**Work order:**
The data should be transcribed in its entirety, word for word.

**Dataset extract:**

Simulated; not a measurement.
{"series": "Splitting the dimer of M(OEt), in the gas", "what_changes": "the central atom, M", "about": "These values are gathered from the members' own records, and the series may have further members that aren't given here. A pair of members is compared in the methods that have both. The methods disagree on it if two put it in opposite orders, each by more than any stated margin, and it's otherwise too close to tell if one is within that margin. Signs are counted likewise. A percentage is null where the mean size is within the margin. Agreement between methods doesn't show that they're right.", "quantities": [{"quantity": "the reaction's enthalpy at 298 K, in kJ/mol", "methods_and_checks": ["Single points, in Gaussian bases, on PBE0-D3(BJ) structures, with shared vibrational and spin–orbit terms. CCSD(T) is in a triple-zeta basis, with MP2's correction to quadruple zeta. A member may never have been made. The check that follows covers only the members that are marked as within it. On 20 measured enthalpies of splitting dimers (halides of Li, Na, K, Al, Ga, In, Sn and Fe, and Al2Me6), ωB97M-V is off by a mean of 5 kJ/mol (3.1%), and passes the marks that were set beforehand."], "members": [{"member": "Li(OEt)", "note": "The dimer is bridged by 2 OEt.", "ωB97M-V": 236.2, "PBE0-D3(BJ)": 241.4, "r²SCAN-D4": 236.7, "ωB97M(2)": 236.8, "CCSD(T)": 241.1}, {"member": "Cu(OEt)", "note": "The dimer is bridged by 1 OEt. ωB97M-V's reaction energy is 35 kJ/mol below CCSD(T)'s 255 (both electronic), so the main value is unsure.", "ωB97M-V": 216.7, "PBE0-D3(BJ)": 218.3, "r²SCAN-D4": 243.4, "ωB97M(2)": 245.2, "CCSD(T)": 251.5}, {"member": "Ag(OEt)", "note": "The dimer is bridged by 2 OEt.", "ωB97M-V": 183.1, "PBE0-D3(BJ)": 166.2, "r²SCAN-D4": 170.3, "ωB97M(2)": 185.2, "CCSD(T)": 181.0}, {"member": "Ga(OEt)", "note": "The dimer is bridged by 2 OEt.", "ωB97M-V": 124.2, "PBE0-D3(BJ)": 121.3, "r²SCAN-D4": 127.5, "ωB97M(2)": 125.6, "CCSD(T)": 128.5}, {"member": "In(OEt)", "note": "The dimer is bridged by 2 OEt.", "ωB97M-V": 157.8, "PBE0-D3(BJ)": 149.1, "r²SCAN-D4": 158.0, "ωB97M(2)": 159.1, "CCSD(T)": 160.4}], "agreement": {"margin": 4.0, "all methods": {"on_each_member's_sign": {"agree": 5, "disagree": 0}, "on_each_pair's_order": {"agree": 9, "disagree": 1}}, "PBE0-D3(BJ) against ωB97M-V": {"on_each_member's_sign": {"agree": 5, "disagree": 0}, "on_each_pair's_order": {"agree": 10, "disagree": 0}, "mean_difference": -4.34, "mean_absolute_difference_as_percent_of_the_mean_size": 3.8, "mean_absolute_difference_in_changes_between_members_as_percent_of_their_mean_size": 19.3}, "r²SCAN-D4 against ωB97M-V": {"on_each_member's_sign": {"agree": 5, "disagree": 0}, "on_each_pair's_order": {"agree": 9, "disagree": 1}, "mean_difference": 3.58, "mean_absolute_difference_as_percent_of_the_mean_size": 4.7, "mean_absolute_difference_in_changes_between_members_as_percent_of_their_mean_size": 29.0}, "ωB97M(2) against ωB97M-V": {"on_each_member's_sign": {"agree": 5, "disagree": 0}, "on_each_pair's_order": {"agree": 9, "disagree": 1}, "mean_difference": 6.78, "mean_absolute_difference_as_percent_of_the_mean_size": 3.7, "mean_absolute_difference_in_changes_between_members_as_percent_of_their_mean_size": 20.0}, "CCSD(T) against ωB97M-V": {"on_each_member's_sign": {"agree": 5, "disagree": 0}, "on_each_pair's_order": {"agree": 9, "disagree": 1}, "mean_difference": 8.9, "mean_absolute_difference_as_percent_of_the_mean_size": 5.3, "mean_absolute_difference_in_changes_between_members_as_percent_of_their_mean_size": 26.9}}}]}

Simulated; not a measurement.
{"formula": "Ca6As2NS", "space_group": "P2_1/c", "property": "magnetic ground state among collinear orders", "method": {"name": "r²SCAN", "program": "dft", "known_error": "On metals with no moment on V to Ni or in an f shell in our tests, it told rightly whether a magnet has a net moment or is an antiferromagnet in 4 of 7, gave moments to 7 of 18 that have no magnetic order, and made weak magnets' moments several times too large. Its competing phases and elements may have used any of our builds. Put on one zero, their energies agreed within 0.13 meV per atom in nine of ten, but about one magnetic run in fifty ended in another state."}, "notes": ["The moments are spins alone, and a site's is that within a sphere whose radius is about 0.4 of its atom's shortest bond.", "A label such as Ca1 counts that element's sites, in the structure's order.", "The polarisation is averaged over about 0.1 eV."], "caution": "Some of these results are doubtful; see the notes after them.", "structure": {"cell": {"a": 6.701, "b": 7.472, "c": 11.773, "beta": 124.4}, "sites": [["Ca", "4e", 0.1179, 0.0413, 0.2324], ["Ca", "4e", 0.2284, 0.7113, 0.059], ["Ca", "4e", 0.3538, 0.1746, 0.0562], ["As", "4e", 0.2848, 0.0884, 0.7488], ["N", "2a", 0, 0, 0], ["S", "2d", 0.5, 0, 0.5]], "relaxed_in": "r²SCAN", "starting_structure": "a calculated one from the Alexandria database"}, "values": {"magnetic_order": "ferromagnetic", "kind_of_order_is_decided_in_this_method": false, "net_moment_μB_per_formula_unit": 1.0, "magnetisation_T": 0.048, "site_moments_μB": {"Ca1": 0.04, "Ca2": 0.03}, "spin_polarisation_at_fermi_level_percent": 96, "list_of_orders": [{"order": "parallel spins", "energy_meV_per_magnetic_atom": 0}, {"order": "no moments", "energy_meV_per_magnetic_atom": 14.8}]}, "ground_state": {"method": "r²SCAN", "program": "dft", "energy_above_hull_meV_per_atom": 95}, "notes_on_the_results": {"notes": ["A rougher run with slight opposed spins ended close enough in energy to parallel spins that those may not be the lowest, so the kind of order isn't decided.", "By their coarse meshes of k-points, the list's energies can be several meV off.", "DFT often gives a metal weak moments that the real one lacks, so this one's may not be real.", "This is the lowest state found from ten collinear starts. The list's distances and energies, per Ca, are from rougher runs with fewer k-points, on the structure relaxed from parallel spins. With the two compared states relaxed and with the full k-points, the best other state lies 13.8 meV per Ca higher. Most of the moment lies outside the spheres of the atoms that count as magnetic, so these energies aren't couplings between those atoms' spins. One rougher run, whose opposed spins are slight within the atomic spheres, ended 4.6 meV per Ca above parallel spins, and isn't counted among the other states. So parallel spins may lead by less or not at all.", "It isn't a half-metal: the minority spin has a gap of 2.05 eV, but the Fermi level lies 0.07 eV above it."]}}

**Task answer:**
Simulated; not a measurement.
{"series": "Splitting the dimer of M(OEt), in the gas", "what_changes": "the central atom, M", "about": "These values are gathered from the members' own records, and the series may have further members that aren't given here. A pair of members is compared in the methods that have both. The methods disagree on it if two put it in opposite orders, each by more than any stated margin, and it's otherwise too close to tell if one is within that margin. Signs are counted likewise. A percentage is null where the mean size is within the margin. Agreement between methods doesn't show that they're right.", "quantities": [{"quantity": "the reaction's enthalpy at 298 K, in kJ/mol", "methods_and_checks": ["Single points, in Gaussian bases, on PBE0-D3(BJ) structures, with shared vibrational and spin–orbit terms. CCSD(T) is in a triple-zeta basis, with MP2's correction to quadruple zeta. A member may never have been made. The check that follows covers only the members that are marked as within it. On 20 measured enthalpies of splitting dimers (halides of Li, Na, K, Al, Ga, In, Sn and Fe, and Al2Me6), ωB97M-V is off by a mean of 5 kJ/mol (3.1%), and passes the marks that were set beforehand."], "members": [{"member": "Li(OEt)", "note": "The dimer is bridged by 2 OEt.", "ωB97M-V": 236.2, "PBE0-D3(BJ)": 241.4, "r²SCAN-D4": 236.7, "ωB97M(2)": 236.8, "CCSD(T)": 241.1}, {"member": "Cu(OEt)", "note": "The dimer is bridged by 1 OEt. ωB97M-V's reaction energy is 35 kJ/mol below CCSD(T)'s 255 (both electronic), so the main value is unsure.", "ωB97M-V": 216.7, "PBE0-D3(BJ)": 218.3, "r²SCAN-D4": 243.4, "ωB97M(2)": 245.2, "CCSD(T)": 251.5}, {"member": "Ag(OEt)", "note": "The dimer is bridged by 2 OEt.", "ωB97M-V": 183.1, "PBE0-D3(BJ)": 166.2, "r²SCAN-D4": 170.3, "ωB97M(2)": 185.2, "CCSD(T)": 181.0}, {"member": "Ga(OEt)", "note": "The dimer is bridged by 2 OEt.", "ωB97M-V": 124.2, "PBE0-D3(BJ)": 121.3, "r²SCAN-D4": 127.5, "ωB97M(2)": 125.6, "CCSD(T)": 128.5}, {"member": "In(OEt)", "note": "The dimer is bridged by 2 OEt.", "ωB97M-V": 157.8, "PBE0-D3(BJ)": 149.1, "r²SCAN-D4": 158.0, "ωB97M(2)": 159.1, "CCSD(T)": 160.4}], "agreement": {"margin": 4.0, "all methods": {"on_each_member's_sign": {"agree": 5, "disagree": 0}, "on_each_pair's_order": {"agree": 9, "disagree": 1}}, "PBE0-D3(BJ) against ωB97M-V": {"on_each_member's_sign": {"agree": 5, "disagree": 0}, "on_each_pair's_order": {"agree": 10, "disagree": 0}, "mean_difference": -4.34, "mean_absolute_difference_as_percent_of_the_mean_size": 3.8, "mean_absolute_difference_in_changes_between_members_as_percent_of_their_mean_size": 19.3}, "r²SCAN-D4 against ωB97M-V": {"on_each_member's_sign": {"agree": 5, "disagree": 0}, "on_each_pair's_order": {"agree": 9, "disagree": 1}, "mean_difference": 3.58, "mean_absolute_difference_as_percent_of_the_mean_size": 4.7, "mean_absolute_difference_in_changes_between_members_as_percent_of_their_mean_size": 29.0}, "ωB97M(2) against ωB97M-V": {"on_each_member's_sign": {"agree": 5, "disagree": 0}, "on_each_pair's_order": {"agree": 9, "disagree": 1}, "mean_difference": 6.78, "mean_absolute_difference_as_percent_of_the_mean_size": 3.7, "mean_absolute_difference_in_changes_between_members_as_percent_of_their_mean_size": 20.0}, "CCSD(T) against ωB97M-V": {"on_each_member's_sign": {"agree": 5, "disagree": 0}, "on_each_pair's_order": {"agree": 9, "disagree": 1}, "mean_difference": 8.9, "mean_absolute_difference_as_percent_of_the_mean_size": 5.3, "mean_absolute_difference_in_changes_between_members_as_percent_of_their_mean_size": 26.9}}}]}

Simulated; not a measurement.
{"formula": "Ca6As2NS", "space_group": "P2_1/c", "property": "magnetic ground state among collinear orders", "method": {"name": "r²SCAN", "program": "dft", "known_error": "On metals with no moment on V to Ni or in an f shell in our tests, it told rightly whether a magnet has a net moment or is an antiferromagnet in 4 of 7, gave moments to 7 of 18 that have no magnetic order, and made weak magnets' moments several times too large. Its competing phases and elements may have used any of our builds. Put on one zero, their energies agreed within 0.13 meV per atom in nine of ten, but about one magnetic run in fifty ended in another state."}, "notes": ["The moments are spins alone, and a site's is that within a sphere whose radius is about 0.4 of its atom's shortest bond.", "A label such as Ca1 counts that element's sites, in the structure's order.", "The polarisation is averaged over about 0.1 eV."], "caution": "Some of these results are doubtful; see the notes after them.", "structure": {"cell": {"a": 6.701, "b": 7.472, "c": 11.773, "beta": 124.4}, "sites": [["Ca", "4e", 0.1179, 0.0413, 0.2324], ["Ca", "4e", 0.2284, 0.7113, 0.059], ["Ca", "4e", 0.3538, 0.1746, 0.0562], ["As", "4e", 0.2848, 0.0884, 0.7488], ["N", "2a", 0, 0, 0], ["S", "2d", 0.5, 0, 0.5]], "relaxed_in": "r²SCAN", "starting_structure": "a calculated one from the Alexandria database"}, "values": {"magnetic_order": "ferromagnetic", "kind_of_order_is_decided_in_this_method": false, "net_moment_μB_per_formula_unit": 1.0, "magnetisation_T": 0.048, "site_moments_μB": {"Ca1": 0.04, "Ca2": 0.03}, "spin_polarisation_at_fermi_level_percent": 96, "list_of_orders": [{"order": "parallel spins", "energy_meV_per_magnetic_atom": 0}, {"order": "no moments", "energy_meV_per_magnetic_atom": 14.8}]}, "ground_state": {"method": "r²SCAN", "program": "dft", "energy_above_hull_meV_per_atom": 95}, "notes_on_the_results": {"notes": ["A rougher run with slight opposed spins ended close enough in energy to parallel spins that those may not be the lowest, so the kind of order isn't decided.", "By their coarse meshes of k-points, the list's energies can be several meV off.", "DFT often gives a metal weak moments that the real one lacks, so this one's may not be real.", "This is the lowest state found from ten collinear starts. The list's distances and energies, per Ca, are from rougher runs with fewer k-points, on the structure relaxed from parallel spins. With the two compared states relaxed and with the full k-points, the best other state lies 13.8 meV per Ca higher. Most of the moment lies outside the spheres of the atoms that count as magnetic, so these energies aren't couplings between those atoms' spins. One rougher run, whose opposed spins are slight within the atomic spheres, ended 4.6 meV per Ca above parallel spins, and isn't counted among the other states. So parallel spins may lead by less or not at all.", "It isn't a half-metal: the minority spin has a gap of 2.05 eV, but the Fermi level lies 0.07 eV above it."]}}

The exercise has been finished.